WINDSOR, Sir Thomas (by 1523-52), of Princes Risborough, Bucks.

Published in The History of Parliament: the House of Commons 1509-1558, ed. S.T. Bindoff, 1982
Available from Boydell and Brewer

Constituency

Dates

Family and Education

b. by 1523, 2nd but 1st surv. s. of William Windsor, 2nd Lord Windsor, by 1st w. educ. M. Temple. m. 29 Nov. 1544, Dorothy, da. of William, 3rd Lord Dacre, 1da. KB 20 Feb. 1547.2

Offices Held

Feodary, duchy of Lancaster, Beds. and Bucks. in May 1544, in Feb. 1548.3

Biography

Thomas Windsor probably spent some time at the Middle Temple, where his father and grandfather had both been benchers, but the loss of the admission records for the period in question leaves this uncertain. He doubtless obtained the feodaryship of the duchy of Lancaster at the suit of his father, who held the office before him. His marriage late in 1544 to a daughter of Lord Dacre may mean that he took part in the Scottish campaign of the previous summer, in which Dacre had fought, and he was probably the Thomas Windsor who accompanied the embassy to France in 1546. With a number of other peers’ sons he was knighted at the coronation of Edward VI. At the court festivities at Christmas 1551, the last he was to see, he was one of the eight councillors to the lord of misrule, George Ferrers.4

It was death of Sir Anthony Lee in November 1549 which left vacant the knighthood of the shire filled by Windsor. His choice is not hard to explain. As a peer’s son he was a suitable colleague for young Francis Russell, he was doubtless favoured by the sheriff, Russell’s father-in-law Sir John St.

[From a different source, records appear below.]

First-principles data

crystal & space group & case & method & result & measured \\
\hline
AlAsSiSe & P3m1, trigonal & - & rVV10 & theoretical minimum direct band gap 0.916 eV & - \\
Al2O3 & R3m & +2.4% biaxial strain in the (10-10) plane & M06-SX & theoretical minimum direct band gap 6.420 eV & unstrained Al2O3 (α (sapphire), R-3c): band gap 8.8 eV \\
NaAgSe & F$\bar{4}$3m, cubic & - & sX-LDA & theoretical minimum direct band gap 0.988 eV & - \\
LaLuO$_{3}$ & P$\bar{6}$m2, hexagonal & - & MS2 & theoretical minimum direct band gap 2.275 eV & LaLuO3 (Pnma): optical gap 5.6 eV (at an unstated temperature, on a single crystal) \\
Cs$_{2}$TlVSe$_{4}$ & I$\bar{4}$2m, tetragonal & at 1 gigapascals & DFT-HSE06 & theoretical minimum direct band gap 2.427 eV & - \\
CaZn$_{4}$Se$_{4}$Te & Imm2, orthorhombic & +3% [100]/[010] shear strain & DFT (LDA) & theoretical minimum direct band gap 1.095 eV & - \\
Cd$_{7}$S$_{4}$TeSe$_{2}$ & Cm, monoclinic & - & DFT-HSE06 & theoretical minimum direct band gap 1.228 eV & - \\
Al$_{2}$SSe$_{2}$ & Imm2, orthorhombic & - & HSE06+D3(BJ) & theoretical minimum direct band gap 3.214 eV & - \\
AgBiOSe & P4/nmm & - & rVV10 & theoretical minimum direct band gap 0.520 eV & - \\
Al$_{2}$ZnSnN$_{4}$ & Pm, monoclinic & cell parameters taken from Sc$_{2}$ZnSnN$_{4}$ & DFT-HSE06 & theoretical minimum direct band gap 1.705 eV & - \\
SrClBr & R$\bar{3}$m, rhombohedral & - & DFT-HSE06 & theoretical minimum direct band gap 6.188 eV & - \\
H$_{2}$HgF$_{4}$ & C2/m, monoclinic & at 1.5 gigapascals & PBE0 & theoretical minimum direct band gap 5.320 eV & - \\
RbCsSc$_{2}$Te$_{4}$ & P$\bar{6}$m2, hexagonal & - & DFT-PBEsol & theoretical minimum direct band gap 1.299 eV & - \\
K$_{2}$YSbTe$_{4}$ & P2/m, monoclinic & - & GW (G0W0@r²SCAN) & theoretical minimum direct band gap 2.018 eV & - \\
CaZnAsH & R$\bar{3}$m, rhombohedral & - & DFT-HSE06 & theoretical minimum direct band gap 2.752 eV & - \\
LiHfIrPb & F-43m & - & DFT (LDA) & theoretical minimum direct band gap 1.336 eV & - \\
AlTaO$_{4}$ & F$\bar{4}$3m, cubic & cell parameters taken from GaTaO$_{4}$ & DFT-HSE06 & theoretical minimum direct band gap 6.364 eV & - \\
cubic GaSb & - & under biaxial strain of +2% in the (001) plane, other dimensions fixed & DFT-HSE06 & theoretical minimum direct band gap 0.400 eV; ΔE vs. the undeformed cell 7.855 meV per atom; ⟨σ$_{∥}$⟩ (tension positive) 2.377 GPa & unstrained GaSb (cubic, F-43m): band gap 0.7 eV (300 K) \\
ZrAs$_{2}$O$_{6}$F$_{2}$ & P$\bar{3}$m1, trigonal & - & r²SCAN+rVV10 & theoretical minimum direct band gap 4.572 eV & - \\
Cs$_{2}$ZnH$_{4}$ & I4/mmm, tetragonal & - & DFT-HSE06 & theoretical minimum direct band gap 2.820 eV & - \\
InGa$_{2}$As$_{3}$ & C222, orthorhombic & - & DFT-r2SCAN & theoretical minimum direct band gap 0.480 eV & - \\
MgCdHg3S5 & R3m & - & DFT-HSE06 & theoretical minimum direct band gap 1.130 eV & - \\
GaAl$_{3}$N$_{4}$ & R3m, rhombohedral & under biaxial strain of +2% in the (0001) plane, other dimensions fixed & RS-DDH & theoretical minimum direct band gap 4.671 eV & GaAl3N4 (alloy, P63mc): band gap 5.2 eV (film, doped, 295 K, photoluminescence) \\
2H-SiC & P63mc & -4.5% uniaxial strain along [0001], other dimensions held & DD-RSH-CAM & theoretical minimum direct band gap 5.012 eV & unstrained SiC (cubic, F-43m): smallest direct gap 6.0 eV (300 K) \\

Crystal	Space group	observed	Theory	Result
Pt2Se3	C2/m, No. 12	-	DFT (r2SCAN)	volume 22 Å³ per atom
HgS	P63mc	HgS (trigonal): band gap = 2.0 eV (approximate value)	HISS	calculated band gap by HISS 0.78 eV; calculated excess of the least direct gap over the band gap by HISS 0.00 eV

John, and if the Earl of Warwick, newly come to power, interested himself in the matter he may have looked kindly on the grandson of the 1st Lord Windsor, his own father’s associate and brother-in-law. The election writ is dated 24 Dec. 1549 and the indenture 8 Jan. 1550, so that Windsor entered the House halfway through the third session. Nothing is known of the part which he played there.5

Windsor was a sick man when he drew up his will on 8 Nov. 1552 and he died in the following month. He is thought to have been buried at Bradenham: a year later his ‘month’s mind’ was held in the county with fitting pomp of heraldry. By his short will Windsor left to his wife his lease of Princes Risborough and that of Darlington, Durham, which he had obtained early in 1549: after her death they were to pass to his daughter and sole heir Anne. His executors, his wife and uncle Edmund Windsor, proved the will on 16 Jan. 1553.6

Ref Volumes: 1509-1558

Author: M. K. Dale

Notes

  • 1. Did not serve for the full duration of the Parliament.
  • 2. Date of birth estimated from first reference. CP, xii(2), 797.
  • 3. Somerville, Duchy, i. 592.
  • 4. HMC Bath, iv. 58-72 passim; LP Hen. VIII, xxi; Lit. Rems. Edw. VI, 382n.
  • 5. C219/19/10.
  • 6. PCC 1 Tashe; Machyn’s Diary (Cam. Soc. xlii), 29; CPR, 1563-6, pp. 150-1.